District captains made their choices based on data collection.
Bradley County was among several others which was chosen recently for the inaugural kickoff of the “No Refusal” campaign, just after laws took effect.
“We are proud to again partner with various local law enforcement officials, prosecutors and judges across the state in a ‘No Refusal’ enforcement campaign during the Fourth of July holiday period. Drunk driving is a threat to public safety, and this specialized enforcement gives us another tool to combat impaired driving and reduce fatal crashes in Tennessee,” said Commissioner of the Tennessee Department of Safety and Homeland Security Bill Gibbons.
Twenty-one fatalities occurred during the 2012 July Fourth weekend. Just under 50 percent of those killed were alcohol-related deaths and seven of the victims who died were not wearing seat belts, according to THP data.
Three motorcyclists also died during the holiday period.
“State troopers will aggressively seek out impaired drivers to ensure the safety of every Tennessee citizen and traveler during this holiday period,” THP Colonel Tracy Trott said. “In addition, we also urge motorists to wear their safety restraints and make sure all occupants are buckled up. When it comes to traffic safety, no one is above the law or invincible. The dangers of impaired or distracted driving and not wearing a seat belt are real, and oftentimes deadly,” he added.
Data also suggest that traffic-related fatalities are down year-to-date in 2013.
As of Monday, 436 people have died on Tennessee roadways. The figures indicate a -13.8 percent decline (or a decrease of 70 deaths), compared to 2012 figures.
Of those who have lost their lives this year, nearly 23 percent have been alcohol-related and nearly 50 percent were unrestrained.
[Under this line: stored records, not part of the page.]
| 600 | 10²¹ | +0.030 | −130 | −86 | −84 | −96 | −68 | 1.51×10¹⁸ |
| 900 | 10¹⁷ | −0.744 | −991 | −926 | −927 | −943 | −917 | 1.47×10¹⁴ |
| 900 | 3×10¹⁷ | −0.659 | −897 | −831 | −833 | −849 | −822 | 4.41×10¹⁴ |
| 900 | 10¹⁸ | −0.566 | −794 | −727 | −729 | −745 | −719 | 1.47×10¹⁵ |
| 900 | 3×10¹⁸ | −0.481 | −699 | −633 | −634 | −651 | −624 | 4.41×10¹⁵ |
| 900 | 10¹⁹ | −0.387 | −596 | −529 | −530 | −547 | −520 | 1.47×10¹⁶ |
| 900 | 3×10¹⁹ | −0.302 | −501 | −434 | −436 | −452 | −426 | 4.37×10¹⁶ |
| 900 | 10²⁰ | −0.207 | −399 | −330 | −332 | −349 | −322 | 1.43×10¹⁷ |
| 900 | 3×10²⁰ | −0.117 | −310 | −234 | −236 | −255 | −229 | 4.07×10¹⁷ |
| 900 | 10²¹ | −0.009 | −228 | −129 | −133 | −158 | −133 | 1.13×10¹⁸ |

With four different tenths of the k-points left out of the fit, the mean S at 300 K and 10¹⁹ electrons per cm³ is −458.6, −458.5, −458.8 and −458.9.

### Limits

The error bar on a Seebeck coefficient from the bands alone is its largest change when a tenth of the k-points is left out of the fit. That covers the sampling alone, and not the functional or the model. Spin–orbit coupling is left out of S159, though heavy elements make up much of a band edge in the run that relaxed the cell, so that side's mass is uncertain. No power factor is given for holes. The holes' conductivity mass is over 3 electron masses, so they would go only about an atomic spacing between collisions, and band transport doesn't describe them. No power factor is given for electrons. The electrons' conductivity mass is over 3 electron masses, so they would go only about an atomic spacing between collisions, and band transport doesn't describe them. The holes are so heavy that they may hop, and the Seebeck coefficient of a band then doesn't apply. The electrons are so heavy that they may hop, and the Seebeck coefficient of a band then doesn't apply. The bands are taken as rigid, and as they are at 0 K. Whether the crystal can be doped so far, or survives these temperatures, isn't decided here.

| 900 | 10¹⁸ | −0.502 | −723 | −657 | −660 | −699 | −690 | 5.19×10¹⁵ |
| 900 | 3×10¹⁸ | −0.416 | −628 | −563 | −566 | −604 | −595 | 1.56×10¹⁶ |
| 900 | 10¹⁹ | −0.323 | −524 | −459 | −462 | −501 | −492 | 5.18×10¹⁶ |
| 900 | 3×10¹⁹ | −0.236 | −429 | −364 | −368 | −406 | −397 | 1.55×10¹⁷ |
| 900 | 10²⁰ | −0.140 | −324 | −259 | −266 | −302 | −293 | 5.07×10¹⁷ |
| 900 | 3×10²⁰ | −0.045 | −226 | −162 | −177 | −206 | −198 | 1.45×10¹⁸ |
| 900 | 10²¹ | +0.085 | −108 | −55 | −108 | −96 | −89 | 4.00×10¹⁸ |

With four different tenths of the k-points left out of the fit, the mean S at 300 K and 10¹⁹ electrons per cm³ is −419.1, −417.6, −416.5 and −419.4.

#### Limits

The error bar on a Seebeck coefficient from the bands alone is its largest change when a tenth of the k-points is left out of the fit. That covers the sampling alone, and not the functional or the model. Spin–orbit coupling is left out of F2-1, F2-229 and F2-895, though heavy elements make up much of a band edge in the run that relaxed the cell, so that side's mass is uncertain. No power factor of F2-1 is given for holes. The holes' conductivity mass is over 3 electron masses, so they would go only about an atomic spacing between collisions, and band transport doesn't describe them. No power factor of F2-1 is given for electrons. The electrons' conductivity mass is over 3 electron masses, so they would go only about an atomic spacing between collisions, and band transport doesn't describe them. The holes are so heavy that they may hop, and the Seebeck coefficient of a band then doesn't apply. The electrons are so heavy that they may hop, and the Seebeck coefficient of a band then doesn't apply. The bands are taken as rigid, and as they are at 0 K. Whether the crystal can be doped so far, or survives these temperatures, isn't decided here.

Lt. John Harmon of the Chattanooga District also noted that an “increased awareness” regarding off-road vehicles is going to be enhanced as part of the weekend’s work.
“We have had two people killed in the Chattanooga District who were riding their all-terrain vehicles on roadways,” Harmon said Tuesday.
“Our troopers will be on the lookout for these traffic offenders through our increased awareness and enforcement of the traffic laws of the state of Tennessee,” Harmon added.